A new study suggests that the excess profits made by oil and gas companies during the 2022 energy crisis could have financed almost five years of climate payments promised by industrialized nations to poorer countries, highlighting a potential solution for COP 29 negotiations.

As world leaders converge for the UN Climate Change Conference (COP 29) starting on November 11, a pressing topic will be the funding of climate targets. A new study by an international team of researchers, including those from the Technical University of Munich (TUM), sheds light on a viable funding solution by taxing windfall profits from oil and gas companies.

According to the study, the extraordinary profits earned by these companies during the 2022 energy crisis could have funded nearly five years of the promised financial commitments from industrialized nations to poorer countries for climate protection and adaptation. The agreement known as the New Collective Quantified Goal (NCQG) aims to renew the commitment of $100 billion annually, from 2020 to 2025.

The 2022 Energy Crisis and Windfall Profits

The 2022 energy crisis, triggered by the geopolitical aftermath of the Russian attack on Ukraine, saw a significant spike in international energy prices. The researchers analyzed the financial data from 93 of the world’s largest oil and gas companies, comparing the expected profits to the actual figures reported.

The anticipated profits were around $753 billion, while the actual profits totaled $1.243 trillion, resulting in windfall profits of approximately $490 billion.

“These additional profits from just one year are close to the total amount promised to the poorer countries for a five-year period,” lead author Florian Egli, a professor of public policy for the green transition at TUM, said in a news release.

Potential for Redistributing Windfall Profits

The study also considered the ownership structure of the companies, revealing that 42% of the windfall profits were earned by state-controlled enterprises, with Norway leading the charge.

“The governments have the ability to take direct action to skim off the profits earned due to a crisis and use them to fight the climate crisis,” co-author Anna Stünzi, a postdoctoral researcher at the University of St. Gallen, said in the news release.

The findings show that 95% of the windfall profits from private companies are based in countries that have already pledged to contribute to climate financing.

“With a tax on windfall profits from oil and gas, at least some industrialized countries could generate income to meet their commitments to the poorer countries,” added Egli.

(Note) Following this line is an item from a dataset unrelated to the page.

According to r²SCAN, Au$_2$InGa (P2$_1$/m) has a real part of the dielectric function at 633 nm of -28 and an ε″(633 nm) of 25. At the HSE level, HgCdNiF6 (P-31c) shows a computed smallest valence-to-conduction band separation at the same k-point of 3.51 eV and a computed E$_g$^SOC of 3.44 eV. At the r²SCAN level, CaGaSn (P3m1) shows a computed band gap E$_g$ of 0.00 eV. At the r²SCAN level, La8Co3Zn2 (P2/m) shows a net magnetization of 0.00 Bohr magnetons per atom. At the r²SCAN level, LiSb$_3$O$_8$ (P2$_1$/c) shows an energy offset between the first and second valence bands of 0.18 eV. At the r²SCAN level, WPd$_6$Ga (P4/mmm) shows an average W Bader charge of 1.13 e, an average Pd Bader charge of -0.29 e and an average Ga Bader charge of 0.61 e. According to r²SCAN, TiNb2Ga (P4/mmm) has a real part of the dielectric function at 633 nm of 0.27 and an ε″(633 nm) of 32. At the r²SCAN+rVV10 level, Na$_4$PmTm$_3$Te$_8$ (R$\bar{3}$m) shows a CBM effective mass of 0.49 m_0. According to r²SCAN, Ti5FeIr4 (P4/mmm) has an ω$_p$ of 4.15 eV, a root mean square (RMS) electron velocity on the Fermi surface of 3.52 ×10⁵ m/s, a ρ$_0$ × λ of 11.3 ×10⁻¹⁶ Ω m², an ω$_p$,min of 4.06 eV, a largest principal value of ω$_p$ of 4.19 eV and a figure of merit ρλ along the optimal transport axis of 10.9 ×10⁻¹⁶ Ω m². At the r²SCAN+rVV10 level, NaLiCdBr4 (Imma) shows a CBM effective mass of 0.37 m_0. According to r²SCAN+rVV10 shifted to the HSE06 gap, Na4Se8UY3 (R-3m, #166) has a computed excess of the optical onset over the energy gap of 0.02 eV, a direct absorption edge (α = 10 μm⁻¹) of 3.97 eV, a 589 nm absorption coefficient due to k-conserving transitions of 4.0 per μm and a maximum theoretical PV efficiency for a 0.5-micrometer-thick absorber (direct absorption only) of 30.3 %. At the r²SCAN level, La$_3$Zn$_2$Si$_3$ (Cmcm) shows an imaginary part of the dielectric constant due to interband transitions at 0.5 eV of 55, an imaginary part of the dielectric constant due to interband transitions at 0.75 eV of 31, an imaginary part of the dielectric constant due to interband transitions at 1 eV of 23, an imaginary part of the dielectric constant due to interband transitions at 1.25 eV of 20, an imaginary part of the dielectric constant due to interband transitions at 1.5 eV of 19 and an imaginary part of the dielectric constant due to interband transitions at 2 eV of 16.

A Global Minimum Tax as a Possible Solution

Michael Grubb, a professor at University College London (UCL) and a study author, emphasizes the potential long-term benefits.

“Taxing superprofits could tamper and phase down investment in oil and gas, building a stable and efficient clean energy market and helping to align financial flows with the goals of the Paris Agreement,” he said.

The paper, published in the journal Climate Policy, argues for the establishment of a fund that could collect such taxes, ensuring consistent availability of funds even in years without windfall profits. This mechanism mirrors the global minimum tax rate for companies agreed upon by over 130 countries under the OECD and G20 in 2023.

Looking Forward

The findings from this research suggest that a well-structured tax on windfall profits could significantly bolster climate finance. As COP 29 discussions progress, this proposal might gain traction among policymakers seeking innovative ways to fulfill climate commitments and foster global environmental justice.